Richard Brodhead is the president of Duke University, which means he’s a member of a higher order of invertebrates. He especially disgraced himself in the handling of the Duke lacrosse case, which turned out to be wholly phony, but not before Brodhead summarily fired the lacrosse coach and condemned the three students involved. Although he later apologized and reinstated the students, he never lifted a finger against the Gang of 88, the Duke professors who deemed the students prospectively “guilty” simply because they were products of the white male patriarchy—regardless of what due process of law might find.

So it is entirely fitting for Brodhead to receive an open letter today from a group of Duke students, the Duke Open Campus Coalition, pushing back forcefully against political correctness and identity politics at the campus. Like the Princeton Open Campus Coalition and the sound folks at the Claremont Independent, the statement is well-written and cogently argued, conspicuously unlike the half-literate demands of some of the identity politics mobs. The whole thing is worth reading, but here are a few highlights:

We also oppose demands to enforce “mandatory learning on institutional racism and anti-oppression practices for both students and faculty,” and the administration’s recent announcements suggesting that Implicit Bias Training and a required diversity course may soon be institutionalized. We are concerned that this curriculum requirement, even if adjoined to a new Writing 101 course, will amount to mandatory reeducation classes. It asks faculty members to not only impose orthodox thinking, but also orthodox feelings, from a position of power. After all, these professors would be grading students’ responses on issues where reasonable and conscientious members of the Duke community, including faculty members, often disagree. On a campus where many already fear voicing a dissenting opinion, institutionalizing re-education or sensitivity classes will fail to provide space for dissenting voices, institutionalize an echo chamber and foster groupthink.
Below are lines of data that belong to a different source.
Computed values

free pair of neutral vanadium and yttrium atoms, unrestricted formalism, lowest electronic state obtained by scalar-relativistic r²SCAN -> expectation value of S² (0.6 Å apart) 0.00, expectation value of S² (0.7 Å apart) 0.00, expectation value of S² (0.8 Å apart) 0.00, expectation value of S² (0.9 Å apart) 0.00, expectation value of S² (1 Å apart) 2.00, expectation value of S² (1.1 Å apart) 2.00
Re(0001) with 1.0 F per nm² on its terrace, etch step *ReO3 + *F → ReO3F(g) (the Re is an adatom, and takes F from the terrace), 1.05 nm² cell by rev-vdW-DF2//r²SCAN+rVV10 (remark: not checked against measurements; the product is barely a minimum) -> reaction energy (to the adsorbed products, before desorption) 0.79 eV, desorption energy of the gaseous product 1.82 eV
gas-phase reaction BCl2(OiPr) → BCl2(OH) + propene by transition-state theory on r²SCAN-D4//PBE0-D3(BJ) (remark: not checked against measurements) -> log10 of the high-pressure rate constant in s⁻¹ (200 °C) -9.2, log10 of the high-pressure rate constant in s⁻¹ (300 °C) -5.1, log10 of the high-pressure rate constant in s⁻¹ (400 °C) -2.3
4H-SiC (space group P63mc), fluorine-on-carbon substitution (FC), 4H structure at 300 K, F displaced from the hexagonal carbon site on relaxation, defect charge +1, 1×10²⁰ defects per cm³, relaxation time approximation excluding scattering by free carriers by HSE06 (partly with r²SCAN force constants) + T-matrix and Boltzmann transport (remark: the same calculation in r2SCAN missed its lab check on dopants that give free carriers; the defect's scattering is probably a little low; from a small supercell, whose images affect the defect strongly) -> phonon frequency (below which 50% of the heat is carried) 2.4 THz, phonon mean free path (below which 50% of the heat is carried) 2200 nm
decomposition of surface-bound CH3NHC to surface-bound CH3NC and hydrogen adatom on Mo(110) by rev-vdW-DF2 (remark: this method missed its lab check) -> activation barrier from the adsorbed reactant 1.02 eV
clean ruthenium (0001) surface, reaction AlMe3 → AlMe2* + Me* (AlMe3 = trimethylaluminium) at a full inhibitor layer of (dimethylamino)trimethylsilane (bound by SiMe3(NMe2) → SiC5H14N* + ½ H2; 1.9 per nm²), less one molecule per cell,, cell footprint 1.57 nm² by r²SCAN+rVV10 (remark: not checked against measurements; from a constrained structure, not a true saddle) -> transition-state energy (relative to the separated reactants) -2.27 eV
second intermediate in the aqueous cleavage of the Si-Si bond of Si(SiH3)F2-SiH3 (a cluster model of silicon) by HF2⁻, 3 further explicit waters, etchant at 1 mol/L, associative path; at this point: adduct by ωB97M-V/SMD//B3LYP-D4 -> Si-Si Wiberg bond order (bond to the leaving group) 0.80, intrinsic atomic orbital charge on the central Si 1.37 e, intrinsic atomic orbital charge on the leaving Si 0.18 e
polar Pca2₁ Hf0.75Zr0.25O2 containing La on 12.5% of cation sites together with compensating O-site vacancies on 3.12% of O sites, zero pressure, one Hf21Zr7La4O62 SQS by DFT-LDA (remark: not checked against measurements) -> mean optical permittivity 5.16
perovskite-type SrHfO3 in which silicon replaces 1 of the hafnium atoms in 8 formula units, R-3, relaxed at zero stress, pseudocubic axes a ≤ b ≤ c, monodomain, mechanically clamped response at 0 K by r²SCAN+rVV10 with PBEsol's Born charges and ε∞ (remark: not checked against measurements) -> permittivity between fields of ±1 MV/cm (along c) 34.2, polarization induced by 1 MV/cm (along c) 2.94 μC/cm², energy density stored at 1 MV/cm (along c) 1.46 J/cm³
In-Ga-Zn oxide (amorphous, 1:1:2 metal atomic ratio), Zn atom (bonded to 4 O; 2.97 Å from the defect) at an O vacancy (charge 0; the missing O was bonded to 2 In and 2 Zn; nearest metals Zn at 1.7 Å, In at 1.7 Å, In at 2.3 Å, Zn at 3.0 Å and Ga at 3.5 Å) by r2SCAN meta-GGA (remark: not checked against measurements; a learned potential made the glass; the structure isn't a minimum in HSE06; with the core hole its sign may differ) -> initial-state Zn 1s binding-energy shift (relative to its element's mean in the defect-free film) 0.21 eV, initial-state Zn 1s binding-energy shift (relative to the same atom without the defect) 0.16 eV
gaseous SiMe(CF3), name: methyl(trifluoromethyl)silicon by CCSD(T)//ωB97X-D3(BJ) -> adiabatic electron affinity 1.38 eV
reaction AlCpI* → Al(Cp)* + I* on Al-terminated θ-CuAl2(001) by harmonic transition-state theory on optB88-vdW//rev-vdW-DF2 (remark: the same calculation in rev-vdW-DF2 missed its lab check on barriers; the saddle has no imaginary mode on a rigid slab) -> log10 of the forward rate constant in s⁻¹ (200 °C) 8.1, log10 of the forward rate constant in s⁻¹ (300 °C) 8.5, log10 of the forward rate constant in s⁻¹ (400 °C) 8.8, log10 of the backward rate constant in s⁻¹ (300 °C, per site at unit coverages) 9.8
monolayer H-MoTe2 on a polar monolayer of CuInP2S6, √3×√3 on 1×1 cells, rotated by 30°, the polar layer strained to fit, the polar layer's dipole towards H-MoTe2, which lies on its side with the Cu by rev-vdW-DF2 (remark: not checked against measurements) -> valence band maximum relative to the vacuum above -5.094 eV, conduction band minimum relative to the vacuum above -4.141 eV
fluorinated (111)-oriented slab of bixbyite In2O3 with 3.4 × 10¹⁴ fluorine atoms per cm², reaction In* + 3 F* + 2 HCOOH(g) → In vacancy + InF(HCOO)2(g) + 2 HF(g) at a top In atom (originally bonded to 3 O and 3 F), simulation cell with a 1.78 nm² cross-section parallel to the surface by r²SCAN+rVV10 (remark: this method missed its lab check on which materials etch) -> overall reaction energy per atom removed 5.52 eV
Y-doped m-Hf0.5Zr0.5O2 (P21/c), 6.25 cat% Y, with 1.56% compensating O vacancies, in-plane lattice fixed to the polar phase's (001) plane at -3% biaxial strain, most stable orientation of this phase, one Hf15Zr15Y2O63 special quasirandom structure by DFT-LDA (remark: not checked against measurements) -> mean static permittivity (at fixed strain) 17.1, static permittivity normal to the film (at fixed strain, with its long axis along the film's normal and its twofold axis in the film's plane) 15.0, mean optical permittivity 5.10, lowest principal static permittivity (at fixed strain) 14.9, middle principal static permittivity (at fixed strain) 17.7, highest principal static permittivity (at fixed strain) 18.8
InGaZnO4 (space group P2/m), interstitial hydrogen atom neighboring an oxygen vacancy (H_i–V_O), ordered-cation cell, O site, neighbours 3 In + 1 Zn, d_avg = 2.12 Å, M = 1 μB (q = +2), M = 0 μB (q = +1), metastable at q = +1 by r2SCAN meta-GGA (remark: one charge is never the lowest (negative U); the pair isn't bound at some charges; such energies were too low in their lab check) -> vertical photoionization energy (electron release from charge +1) 1.68 eV, vertical emission energy if radiative (hole capture at charge +1) 0.11 eV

Finally, we oppose demands to match the faculty’s demographic makeup with the student population’s demographic makeup. Instituting a quota system on staff members based on a student population that changes every year is not only unfeasible, but is wrong. We cannot expect that the quality of the faculty would remain identical if quotas for different groups are imposed. Moreover, mandating minimum or maximum thresholds on employment or student enrollment on the basis of skin color or gender reduces people to immutable characteristics of their identity. While we embrace diversity, especially diversity of opinion, we strongly denounce the idea that our interactions with one another should be defined by demographic traits like race and gender.

Employers: Put the students who signed this on your hiring list.